When CARE began in 1986, said that coordinator, Nina Cummings, "Only a handful of people were acknowledging acquaintance rape on college campuses. Cornell was one of the first places to educate students about these issues, not because they were more common here but because people were willing to listen. Over the years, the state of the art in terms of rape prevention education has changed, and a lot of that leadership has come from Cornell."
And from Parrot. One of the nation's leading authorities on date and acquaintance rape, she has discussed campus sexual assault and CARE's prevention efforts on such television programs as "Larry King Live," "CBS This Morning" and "Face the Nation." And she has written about, or been cited on, these issues for such publications as The New York Times, Wall Street Journal and Time magazine.
Parrot urged all members of the Cornell community to attend the exhibit and return with a friend during its two-week run in Willard Straight Hall. She noted that students can be trained to serve as docents or lead "facilitated viewings," in which groups from high schools, colleges and other institutions take guided tours preceded and followed by mediated discussions.
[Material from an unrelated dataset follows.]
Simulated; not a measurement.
{"material": "amorphous Si₇₀H₃₀ at 1.919 g/cm³", "nominal_atomic_percent": {"H": 30.0, "Si": 70.0}, "how_its_cells_were_made": "Learned potentials (NEPs) cooled 6 melts of about 127 atoms (starting temperature 2000 to 2400 K) at 4.4 to 18 K/ps, at the stated density. Of several coolings of each, the amorphous one of lowest energy was annealed by the learned potential PET-MAD. The amorphous ones were 5 from NEP89 and 1 from the NEP fitted to PBEsol. VASP, in r²SCAN+rVV10 without spin, then relaxed each glass's atoms at 0 K. Springs hindered gas molecules from forming while it was hot. The density is an input. So fast a quench leaves far more dangling bonds than a real film has, and the composition may really crystallise or unmix.", "cell": "Number 3 of 6. One cell's values scatter about the glass's.", "atoms_in_the_cell": {"H": 38, "Si": 88}, "structure": {"method": "A learned potential's quench, last relaxed in r²SCAN+rVV10 by our DFT code.", "cubic_cell_side_angstrom": 12.95, "positions_angstrom": {"H": [[2.68, 1.92, 3.92], [7.9, 2.76, 6.42], [3.19, 1.78, 8.52], [12.58, 5.74, 3.71], [0.36, 4.32, 2.71], [9.83, 11.48, 7.07], [4.52, 2.75, 7.24], [10.61, 4.01, 3.91], [0.55, 8.65, 6.86], [7.89, 12.27, 6.01], [1.83, 2.77, 7.42], [9.92, 5.21, 8.57], [2.01, 7.32, 5.52], [9.2, 6.29, 5.78], [2.53, 5.03, 5.82], [4.97, 1.91, 2.6], [7.02, 5.87, 4.77], [6.87, 0.74, 7.52], [8.31, 6.86, 3.43], [4.58, 5.04, 4.11], [9.21, 1.02, 8.13], [11.06, 1.11, 6.78], [11.95, 4.7, 9.8], [2.18, 7.51, 1.2], [12.79, 6.44, 6.16], [12.21, 7.68, 8.46], [7.46, 1.31, 9.74], [4.81, 0.75, 5.0], [12.59, 12.4, 4.83], [6.9, 1.36, 4.43], [0.18, 3.12, 9.54], [9.96, 8.13, 5.06], [6.93, 4.09, 3.13], [7.05, 8.31, 4.51], [9.93, 0.58, 4.92], [2.01, 2.56, 10.4], [2.59, 6.33, 3.62], [0.85, 2.15, 5.33]], "Si": [[4.57, 12.44, 5.77], [3.8, 5.7, 3.02], [3.0, 12.76, 10.73], [10.7, 9.43, 5.01], [5.17, 2.64, 10.61], [0.77, 10.92, 0.95], [3.74, 6.32, 10.59], [7.0, 6.32, 9.52], [7.77, 5.98, 6.06], [8.6, 4.73, 9.11], [3.02, 2.81, 11.46], [5.27, 4.78, 9.68], [0.23, 1.52, 1.86], [7.1, 7.5, 11.55], [9.26, 10.73, 3.75], [9.13, 4.16, 11.35], [6.03, 12.14, 2.35], [10.67, 11.68, 11.95], [9.32, 8.26, 11.22], [12.62, 8.71, 3.93], [10.28, 2.12, 10.96], [5.6, 10.86, 4.36], [9.02, 11.54, 10.35], [7.86, 3.23, 2.33], [10.49, 5.93, 1.42], [7.68, 0.36, 12.93], [12.69, 9.05, 0.04], [12.31, 1.9, 9.74], [1.2, 10.31, 3.17], [7.44, 0.98, 3.08], [6.2, 11.07, 9.19], [6.24, 2.19, 12.59], [2.38, 12.53, 6.49], [12.37, 11.34, 10.38], [0.59, 5.19, 12.61], [4.68, 9.07, 0.65], [2.44, 6.86, 8.66], [4.59, 7.69, 6.22], [8.7, 9.55, 1.7], [2.03, 0.77, 3.24], [2.95, 10.4, 1.54], [8.86, 0.83, 9.57], [10.84, 1.5, 2.03], [0.3, 7.43, 9.5], [6.66, 10.51, 0.69], [0.59, 9.37, 10.85], [0.79, 0.17, 0.14], [12.51, 11.46, 8.06], [1.86, 10.86, 8.03], [3.48, 5.68, 6.76], [12.25, 5.76, 10.79], [0.88, 3.7, 1.46], [9.41, 9.55, 9.09], [12.29, 6.78, 2.69], [8.62, 7.18, 2.01], [3.26, 8.9, 7.75], [4.52, 2.25, 1.22], [0.68, 0.29, 10.79], [7.49, 9.66, 7.7], [7.44, 3.97, 7.17], [3.03, 0.79, 12.85], [7.47, 4.06, 0.15], [4.9, 8.24, 11.39], [5.08, 4.11, 7.46], [10.72, 10.28, 7.24], [2.81, 4.97, 12.21], [10.35, 9.59, 12.91], [4.27, 1.04, 9.2], [3.2, 4.16, 1.4], [5.6, 8.49, 4.18], [7.64, 10.87, 5.54], [5.2, 7.31, 2.09], [10.03, 0.8, 12.85], [6.91, 6.33, 0.66], [2.54, 10.57, 10.28], [5.68, 12.85, 7.79], [10.12, 3.75, 2.52], [12.22, 0.82, 7.66], [6.62, 7.5, 7.47], [1.22, 1.63, 6.68], [4.49, 9.61, 9.59], [10.29, 6.15, 11.94], [9.59, 0.13, 3.53], [3.73, 12.59, 1.97], [0.76, 7.13, 0.93], [6.97, 11.58, 11.49], [0.59, 7.67, 5.76], [1.09, 12.1, 4.61]]}}, "density": {"method": "It's an input.", "g_per_cm3": 1.92}, "pressure": {"method": "The static pressure at that density, in r²SCAN+rVV10 by our DFT code.", "known_error": "It was within 1.5 GPa of VASP's in 19 films. It depends on the quench, and isn't a prediction of a deposited film's stress.", "gpa": 0.8}, "thermal_conductivity": {"method": "Calculated by the harmonic theory of Allen and Feldman, in r²SCAN+rVV10 without spin, by our plane-wave PAW DFT code. That relaxed the cell's atoms again at its volume, to 0.003 eV/Å, and found its force constants by perturbation theory, at 500 eV and the k-point (¼, ¼, ¼). They were interpolated to 4×4×4 wavevectors. The long-ranged forces of the Born charges are left out in this cell, where the filled and empty levels at that k-point, which may be a defect's, lie within 0.5 eV, and the levels there are smeared by 0.05 eV. A mode's diffusivity sums its couplings to the others by the heat flux, and we gave that sum's delta function a Gaussian's standard deviation of 1.1 meV, which is four spacings of the lower half of the modes. The modes have Bose–Einstein statistics, and the structure is frozen at every temperature. Anharmonicity, the long free paths of sound waves, any electrons' heat and a film's interfaces are left out.", "known_error": "It failed its check, and can read far too low. For 17 films of silicon nitride, silicon and carbon at room temperature, it gave a median 0.7 of the measured value, and 0.4 to 1.0 for eight in ten. It told them apart no better than one constant does. Hydrogenated silicon came out at a third of the measured value, and a bulk diamond-like carbon at under a tenth. Three carbon films read 0.8 to 1.5 at room temperature, and 0.4 to 0.9 at 100 K.", "at_300_k_w_per_m_k": 0.488, "along_x_y_and_z_at_300_k_w_per_m_k": [0.479, 0.512, 0.472], "by_temperature_w_per_m_k": {"100 K": 0.301, "150 K": 0.385, "200 K": 0.435, "250 K": 0.467, "300 K": 0.488, "400 K": 0.511, "500 K": 0.524, "600 K": 0.531}}, "run_times": ["r²SCAN+rVV10 relaxation, perturbation theory and Allen–Feldman sums in our DFT code (126 atoms): 1,847 s on 16 vCPUs (AMD EPYC)."]}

Whatever impact "Unheard Voices" has on visitors to the Willard Straight Gallery in mid-November, the exhibit has had a profound effect on the four Ithaca women whose images it includes. One, Michaelle, said having the casting made "was a lot harder than I had anticipated emotionally. I had to remain immobile as the cast was being set, and I felt powerless."
"Participating in this project has been hard," she said. "But I'd do it again."